3 Simple Photography Tips To Capture Great Pictures

Fill The Frame – Get Closer

I always say if you feel that your pictures aren’t good enough is probably because you aren’t close enough. One way to take stronger photographs is by filling the camera frame with the most important elements in your image.  As you compose your photographs identify your main subject. Before you start clicking the shutter, hoping for the best, ask your self a few of questions: What is it about this particular scene that’s important to you? Why? How can you photography it best? Then once you are clear about the subject that you are photographing, eliminate any distracting elements that don’t add anything to the actual picture. Can you get closer to your subject or zoom in? Do it!  You will see your images getting better by simply getting closer to your subject.

Here it is an example:

Picture above: the iconic fountain at the Santa Barbara Mission. A subject that is largely photographed by thousand of tourists every year. However, most visitors leave this beautiful site with underwhelming photographs. Most of them tend to capture the fountain with all sorts of visual distractions that include; the sidewalk, the side of the fountain wall, and uninvited visitors. If what you are photographing is the fountain and its relationship to the Mission, I invite you to get close enough to the fountain.
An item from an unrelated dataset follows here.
First-principles data

transition-state theory on r2SCAN+rVV10 (no better than guessing on published processes) gives the initial uptake of HfCl4 after the inhibitor trimethoxy(propyl)silane (100 Pa; a full layer wherever it stays) on clean (111) surface of copper in comparison with amorphous SiO₂ bearing 4.1 OH per square nanometer (precursor at 10 Pa) (remark: this method missed its lab check on sticking probabilities; first steps on ideal surfaces, not a film's selectivity; one patch of a glass that a learned potential made; the limits are for a further step that takes 1 s or no time; the slab has a lower form; this approach missed its lab check on selectivity) a minimum log10 ratio of the uptake rate on Cu(111) to that on SiO₂ at 150 °C of -3.0, a minimum log10 ratio of the uptake rate on Cu(111) to that on SiO₂ at 250 °C of -5.5, a minimum log10 ratio of the uptake rate on Cu(111) to that on SiO₂ at 350 °C of -7.1, a log10(uptake rate on Cu(111) / uptake rate on SiO₂) at 150 °C, upper limit of 0.0, a log10(uptake rate on Cu(111) / uptake rate on SiO₂) at 250 °C, upper limit of 0.0 and a log10(uptake rate on Cu(111) / uptake rate on SiO₂) at 350 °C, upper limit of 0.0.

If you do so you will catch the reflection of the Mission in the water, the green moss, seasonal water lilies, and the soothing rippling water. By simply getting clear about what you want to include in your picture, eliminating visual distraction and moving closer to your subject you will create a more powerful image.

Next time you visit the Santa Barbara Mission you can leave with a stronger image by filling the frame and getting closer to your subject.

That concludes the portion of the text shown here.